[DIRECTIONS FOR THIS TASK]
Output only the lines below from the one containing "Computed values" to the one containing "rutile tin dioxide", exactly as written, both ends kept.

============

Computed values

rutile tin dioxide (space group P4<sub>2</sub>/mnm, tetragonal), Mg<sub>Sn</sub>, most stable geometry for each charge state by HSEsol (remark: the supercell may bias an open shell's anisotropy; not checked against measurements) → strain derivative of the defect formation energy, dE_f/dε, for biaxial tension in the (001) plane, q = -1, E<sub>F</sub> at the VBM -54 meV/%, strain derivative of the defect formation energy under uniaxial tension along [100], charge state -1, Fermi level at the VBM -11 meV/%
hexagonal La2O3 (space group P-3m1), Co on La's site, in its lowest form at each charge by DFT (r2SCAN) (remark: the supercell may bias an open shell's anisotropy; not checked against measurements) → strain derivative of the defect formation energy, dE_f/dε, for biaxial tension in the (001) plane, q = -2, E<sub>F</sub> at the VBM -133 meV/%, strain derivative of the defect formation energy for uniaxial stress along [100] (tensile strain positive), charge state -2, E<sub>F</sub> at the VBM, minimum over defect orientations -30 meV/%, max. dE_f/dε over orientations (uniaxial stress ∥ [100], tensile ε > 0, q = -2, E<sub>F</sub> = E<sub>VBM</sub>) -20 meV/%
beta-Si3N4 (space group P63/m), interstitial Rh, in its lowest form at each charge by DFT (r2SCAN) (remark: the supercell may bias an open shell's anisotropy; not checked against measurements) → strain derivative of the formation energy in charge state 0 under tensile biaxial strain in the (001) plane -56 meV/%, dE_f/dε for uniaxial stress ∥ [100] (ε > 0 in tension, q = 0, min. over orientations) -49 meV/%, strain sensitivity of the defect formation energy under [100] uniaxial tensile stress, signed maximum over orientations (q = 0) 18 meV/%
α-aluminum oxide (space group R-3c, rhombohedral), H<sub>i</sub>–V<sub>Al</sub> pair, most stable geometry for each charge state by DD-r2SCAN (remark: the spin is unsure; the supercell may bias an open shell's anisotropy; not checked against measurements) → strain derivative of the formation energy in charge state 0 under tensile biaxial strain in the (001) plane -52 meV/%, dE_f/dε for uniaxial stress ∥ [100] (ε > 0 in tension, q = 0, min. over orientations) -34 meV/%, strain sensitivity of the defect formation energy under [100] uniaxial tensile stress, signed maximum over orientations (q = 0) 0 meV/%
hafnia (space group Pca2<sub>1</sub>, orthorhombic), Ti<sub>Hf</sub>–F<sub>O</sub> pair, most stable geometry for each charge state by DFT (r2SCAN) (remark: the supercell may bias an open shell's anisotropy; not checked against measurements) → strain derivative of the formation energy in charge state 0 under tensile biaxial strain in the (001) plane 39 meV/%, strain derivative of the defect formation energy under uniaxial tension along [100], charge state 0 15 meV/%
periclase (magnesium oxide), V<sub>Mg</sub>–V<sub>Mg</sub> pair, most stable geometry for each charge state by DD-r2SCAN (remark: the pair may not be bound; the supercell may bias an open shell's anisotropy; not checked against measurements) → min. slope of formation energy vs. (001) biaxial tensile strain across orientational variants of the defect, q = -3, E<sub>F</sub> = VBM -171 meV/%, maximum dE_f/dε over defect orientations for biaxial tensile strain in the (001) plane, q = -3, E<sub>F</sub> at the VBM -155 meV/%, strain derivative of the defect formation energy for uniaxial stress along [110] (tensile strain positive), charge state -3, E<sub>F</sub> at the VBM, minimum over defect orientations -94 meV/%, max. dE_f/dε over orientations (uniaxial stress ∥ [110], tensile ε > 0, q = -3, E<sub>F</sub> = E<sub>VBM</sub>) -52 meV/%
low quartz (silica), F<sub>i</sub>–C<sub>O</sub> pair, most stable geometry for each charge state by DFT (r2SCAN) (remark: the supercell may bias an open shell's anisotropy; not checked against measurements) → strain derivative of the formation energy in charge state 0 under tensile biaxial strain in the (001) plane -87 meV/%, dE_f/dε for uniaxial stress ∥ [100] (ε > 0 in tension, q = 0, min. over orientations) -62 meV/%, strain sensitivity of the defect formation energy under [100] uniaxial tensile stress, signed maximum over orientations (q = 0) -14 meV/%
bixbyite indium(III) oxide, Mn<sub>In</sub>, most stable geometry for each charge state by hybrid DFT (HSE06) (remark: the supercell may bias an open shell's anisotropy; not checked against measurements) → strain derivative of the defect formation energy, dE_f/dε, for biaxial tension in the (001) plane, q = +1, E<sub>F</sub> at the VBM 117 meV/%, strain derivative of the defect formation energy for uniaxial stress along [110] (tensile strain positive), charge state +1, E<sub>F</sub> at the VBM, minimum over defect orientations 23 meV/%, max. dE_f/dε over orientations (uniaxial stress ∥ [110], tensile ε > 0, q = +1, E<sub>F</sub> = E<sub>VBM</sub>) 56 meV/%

============

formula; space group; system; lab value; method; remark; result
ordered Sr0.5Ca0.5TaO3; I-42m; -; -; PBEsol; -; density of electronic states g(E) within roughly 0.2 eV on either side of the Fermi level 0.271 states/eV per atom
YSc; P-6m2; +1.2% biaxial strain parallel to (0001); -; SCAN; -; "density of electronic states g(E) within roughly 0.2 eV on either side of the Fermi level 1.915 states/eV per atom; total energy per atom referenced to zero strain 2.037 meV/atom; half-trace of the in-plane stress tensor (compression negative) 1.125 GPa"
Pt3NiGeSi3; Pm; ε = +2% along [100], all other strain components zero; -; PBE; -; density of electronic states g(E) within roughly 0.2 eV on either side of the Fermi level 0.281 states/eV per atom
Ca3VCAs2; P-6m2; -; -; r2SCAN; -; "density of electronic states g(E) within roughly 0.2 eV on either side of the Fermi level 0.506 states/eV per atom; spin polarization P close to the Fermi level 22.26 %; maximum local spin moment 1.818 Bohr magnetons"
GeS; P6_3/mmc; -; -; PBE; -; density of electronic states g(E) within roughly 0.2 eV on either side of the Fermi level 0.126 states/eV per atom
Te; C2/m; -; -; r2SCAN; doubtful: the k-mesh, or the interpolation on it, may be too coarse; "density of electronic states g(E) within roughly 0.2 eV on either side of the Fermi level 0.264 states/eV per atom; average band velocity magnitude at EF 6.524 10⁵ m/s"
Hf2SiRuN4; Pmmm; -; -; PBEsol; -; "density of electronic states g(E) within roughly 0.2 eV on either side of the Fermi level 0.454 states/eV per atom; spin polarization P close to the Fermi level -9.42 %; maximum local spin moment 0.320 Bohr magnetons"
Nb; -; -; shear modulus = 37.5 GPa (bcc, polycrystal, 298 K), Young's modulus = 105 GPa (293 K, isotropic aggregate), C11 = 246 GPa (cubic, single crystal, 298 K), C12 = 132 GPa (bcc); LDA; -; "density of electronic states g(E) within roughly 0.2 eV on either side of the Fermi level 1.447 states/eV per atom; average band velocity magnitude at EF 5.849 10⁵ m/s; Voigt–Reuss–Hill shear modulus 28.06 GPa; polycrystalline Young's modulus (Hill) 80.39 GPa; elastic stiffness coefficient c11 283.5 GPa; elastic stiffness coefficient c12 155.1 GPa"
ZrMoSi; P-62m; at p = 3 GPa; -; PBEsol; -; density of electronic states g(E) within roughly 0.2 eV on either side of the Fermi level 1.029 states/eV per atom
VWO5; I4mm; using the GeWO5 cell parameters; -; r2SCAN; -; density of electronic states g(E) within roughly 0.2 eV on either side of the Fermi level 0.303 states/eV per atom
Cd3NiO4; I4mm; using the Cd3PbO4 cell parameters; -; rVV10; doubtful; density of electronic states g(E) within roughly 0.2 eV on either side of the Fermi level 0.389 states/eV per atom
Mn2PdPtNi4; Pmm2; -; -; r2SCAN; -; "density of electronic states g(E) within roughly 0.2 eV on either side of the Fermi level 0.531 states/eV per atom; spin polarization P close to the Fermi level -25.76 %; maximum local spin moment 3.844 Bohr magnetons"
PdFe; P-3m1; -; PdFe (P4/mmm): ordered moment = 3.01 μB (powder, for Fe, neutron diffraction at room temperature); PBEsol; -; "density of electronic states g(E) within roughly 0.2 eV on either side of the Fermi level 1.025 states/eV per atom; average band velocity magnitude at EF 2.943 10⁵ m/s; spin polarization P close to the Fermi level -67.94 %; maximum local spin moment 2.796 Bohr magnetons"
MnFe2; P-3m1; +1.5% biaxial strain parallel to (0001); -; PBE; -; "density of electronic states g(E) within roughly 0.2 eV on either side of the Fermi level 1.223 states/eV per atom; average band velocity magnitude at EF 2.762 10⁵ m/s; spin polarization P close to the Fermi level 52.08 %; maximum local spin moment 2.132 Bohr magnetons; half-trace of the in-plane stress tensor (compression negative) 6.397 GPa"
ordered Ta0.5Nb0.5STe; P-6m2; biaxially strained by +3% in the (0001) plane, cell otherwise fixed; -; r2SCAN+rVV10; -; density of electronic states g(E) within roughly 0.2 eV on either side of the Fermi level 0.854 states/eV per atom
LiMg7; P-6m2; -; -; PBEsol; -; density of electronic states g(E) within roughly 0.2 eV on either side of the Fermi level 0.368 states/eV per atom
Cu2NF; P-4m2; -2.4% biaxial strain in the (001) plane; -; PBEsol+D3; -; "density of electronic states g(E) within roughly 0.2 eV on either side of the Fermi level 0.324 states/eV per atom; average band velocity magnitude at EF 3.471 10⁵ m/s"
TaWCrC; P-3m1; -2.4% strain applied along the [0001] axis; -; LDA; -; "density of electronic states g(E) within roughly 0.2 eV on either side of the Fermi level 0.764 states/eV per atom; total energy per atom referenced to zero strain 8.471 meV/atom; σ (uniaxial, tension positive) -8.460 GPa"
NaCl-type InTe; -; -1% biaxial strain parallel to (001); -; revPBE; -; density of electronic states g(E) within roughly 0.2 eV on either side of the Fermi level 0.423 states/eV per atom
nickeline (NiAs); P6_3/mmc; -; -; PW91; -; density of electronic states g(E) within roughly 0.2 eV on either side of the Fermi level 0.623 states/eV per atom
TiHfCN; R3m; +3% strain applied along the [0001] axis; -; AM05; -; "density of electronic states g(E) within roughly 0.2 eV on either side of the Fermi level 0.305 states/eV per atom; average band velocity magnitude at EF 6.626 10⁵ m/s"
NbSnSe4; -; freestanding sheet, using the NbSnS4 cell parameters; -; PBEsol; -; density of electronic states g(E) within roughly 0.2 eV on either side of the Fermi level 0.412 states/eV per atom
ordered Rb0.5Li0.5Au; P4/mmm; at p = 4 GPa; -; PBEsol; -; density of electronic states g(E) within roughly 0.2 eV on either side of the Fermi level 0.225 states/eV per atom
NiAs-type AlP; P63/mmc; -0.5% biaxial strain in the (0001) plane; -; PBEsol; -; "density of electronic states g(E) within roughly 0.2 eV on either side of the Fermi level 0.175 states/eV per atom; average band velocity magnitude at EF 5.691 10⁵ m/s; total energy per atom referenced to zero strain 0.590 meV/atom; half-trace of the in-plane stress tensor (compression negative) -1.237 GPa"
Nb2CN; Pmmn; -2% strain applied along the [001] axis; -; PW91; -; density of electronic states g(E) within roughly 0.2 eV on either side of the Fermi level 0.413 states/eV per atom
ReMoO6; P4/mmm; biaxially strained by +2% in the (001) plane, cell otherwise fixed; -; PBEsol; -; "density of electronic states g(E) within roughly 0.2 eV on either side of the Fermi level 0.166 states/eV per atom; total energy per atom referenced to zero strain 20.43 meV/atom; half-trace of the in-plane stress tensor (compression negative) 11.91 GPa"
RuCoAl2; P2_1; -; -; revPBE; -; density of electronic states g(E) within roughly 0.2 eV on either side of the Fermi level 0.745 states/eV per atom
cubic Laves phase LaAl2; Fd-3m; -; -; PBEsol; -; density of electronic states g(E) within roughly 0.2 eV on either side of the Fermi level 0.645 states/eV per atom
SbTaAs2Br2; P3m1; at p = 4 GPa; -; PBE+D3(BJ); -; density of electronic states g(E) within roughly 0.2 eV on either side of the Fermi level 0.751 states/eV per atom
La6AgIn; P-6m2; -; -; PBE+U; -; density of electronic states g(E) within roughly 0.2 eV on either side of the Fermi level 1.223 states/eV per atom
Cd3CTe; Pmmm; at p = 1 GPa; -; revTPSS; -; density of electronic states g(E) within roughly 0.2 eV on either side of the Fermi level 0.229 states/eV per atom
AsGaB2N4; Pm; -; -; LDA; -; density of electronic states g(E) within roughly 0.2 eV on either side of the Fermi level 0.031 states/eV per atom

============

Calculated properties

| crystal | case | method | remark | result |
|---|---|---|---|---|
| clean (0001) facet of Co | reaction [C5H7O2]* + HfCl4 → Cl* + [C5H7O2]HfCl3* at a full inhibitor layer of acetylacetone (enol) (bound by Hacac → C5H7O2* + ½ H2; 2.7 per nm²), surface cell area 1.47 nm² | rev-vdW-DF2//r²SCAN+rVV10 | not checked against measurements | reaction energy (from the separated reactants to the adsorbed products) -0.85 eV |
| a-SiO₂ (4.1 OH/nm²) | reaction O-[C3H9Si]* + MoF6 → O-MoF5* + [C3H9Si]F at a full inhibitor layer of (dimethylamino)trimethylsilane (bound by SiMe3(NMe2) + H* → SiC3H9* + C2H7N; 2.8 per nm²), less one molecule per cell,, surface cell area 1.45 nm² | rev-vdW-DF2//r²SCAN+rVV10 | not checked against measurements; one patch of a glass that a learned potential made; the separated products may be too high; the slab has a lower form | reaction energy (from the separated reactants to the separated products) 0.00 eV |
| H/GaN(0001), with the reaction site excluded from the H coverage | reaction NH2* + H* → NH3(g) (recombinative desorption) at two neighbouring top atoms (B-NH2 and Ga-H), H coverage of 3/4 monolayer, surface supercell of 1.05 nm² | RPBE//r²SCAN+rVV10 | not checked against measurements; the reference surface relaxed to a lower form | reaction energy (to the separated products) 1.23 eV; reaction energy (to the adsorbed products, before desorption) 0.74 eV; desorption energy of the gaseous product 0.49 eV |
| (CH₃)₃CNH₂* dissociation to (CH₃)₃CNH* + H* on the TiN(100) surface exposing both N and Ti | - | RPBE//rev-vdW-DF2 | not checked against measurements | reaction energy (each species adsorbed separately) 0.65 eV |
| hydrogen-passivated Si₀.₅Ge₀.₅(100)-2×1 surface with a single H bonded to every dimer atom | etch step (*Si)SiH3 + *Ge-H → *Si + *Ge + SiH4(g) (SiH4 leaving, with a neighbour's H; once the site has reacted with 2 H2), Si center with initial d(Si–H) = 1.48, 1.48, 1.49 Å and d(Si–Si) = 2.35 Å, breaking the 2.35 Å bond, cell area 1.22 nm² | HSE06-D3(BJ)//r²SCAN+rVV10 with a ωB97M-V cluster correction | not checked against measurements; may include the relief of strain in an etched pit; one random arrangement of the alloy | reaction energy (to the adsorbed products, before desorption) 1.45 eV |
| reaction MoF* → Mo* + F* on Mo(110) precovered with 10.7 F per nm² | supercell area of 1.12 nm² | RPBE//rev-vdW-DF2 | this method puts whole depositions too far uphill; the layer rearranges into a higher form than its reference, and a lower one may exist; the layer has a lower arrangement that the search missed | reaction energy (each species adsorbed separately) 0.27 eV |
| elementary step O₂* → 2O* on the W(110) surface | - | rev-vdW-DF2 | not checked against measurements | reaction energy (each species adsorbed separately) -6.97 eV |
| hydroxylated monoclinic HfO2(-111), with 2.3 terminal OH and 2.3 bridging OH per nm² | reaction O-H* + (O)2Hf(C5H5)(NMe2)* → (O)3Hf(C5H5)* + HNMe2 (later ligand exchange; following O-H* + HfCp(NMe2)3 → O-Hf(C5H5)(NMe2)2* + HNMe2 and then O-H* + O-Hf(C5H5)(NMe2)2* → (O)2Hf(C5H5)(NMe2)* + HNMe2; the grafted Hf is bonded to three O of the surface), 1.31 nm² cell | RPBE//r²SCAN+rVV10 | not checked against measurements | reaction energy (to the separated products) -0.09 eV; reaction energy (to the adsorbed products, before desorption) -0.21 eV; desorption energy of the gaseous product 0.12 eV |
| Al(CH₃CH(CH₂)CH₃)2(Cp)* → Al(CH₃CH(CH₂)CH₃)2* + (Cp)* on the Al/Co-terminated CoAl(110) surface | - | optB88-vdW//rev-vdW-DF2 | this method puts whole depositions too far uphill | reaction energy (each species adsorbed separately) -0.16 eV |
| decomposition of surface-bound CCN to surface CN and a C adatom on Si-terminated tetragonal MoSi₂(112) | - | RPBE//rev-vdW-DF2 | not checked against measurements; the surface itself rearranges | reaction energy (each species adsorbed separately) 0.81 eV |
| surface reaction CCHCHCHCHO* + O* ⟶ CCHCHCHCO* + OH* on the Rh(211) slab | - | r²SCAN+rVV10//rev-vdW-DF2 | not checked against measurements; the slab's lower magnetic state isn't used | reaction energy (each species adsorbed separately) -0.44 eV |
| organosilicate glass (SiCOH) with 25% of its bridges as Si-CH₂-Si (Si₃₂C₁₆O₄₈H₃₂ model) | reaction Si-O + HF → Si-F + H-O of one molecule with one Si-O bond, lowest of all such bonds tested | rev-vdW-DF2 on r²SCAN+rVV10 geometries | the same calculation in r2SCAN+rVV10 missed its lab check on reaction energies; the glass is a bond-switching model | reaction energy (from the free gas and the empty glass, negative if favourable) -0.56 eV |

============

[REPLY]
Computed values

rutile tin dioxide (space group P4<sub>2</sub>/mnm, tetragonal), Mg<sub>Sn</sub>, most stable geometry for each charge state by HSEsol (remark: the supercell may bias an open shell's anisotropy; not checked against measurements) → strain derivative of the defect formation energy, dE_f/dε, for biaxial tension in the (001) plane, q = -1, E<sub>F</sub> at the VBM -54 meV/%, strain derivative of the defect formation energy under uniaxial tension along [100], charge state -1, Fermi level at the VBM -11 meV/%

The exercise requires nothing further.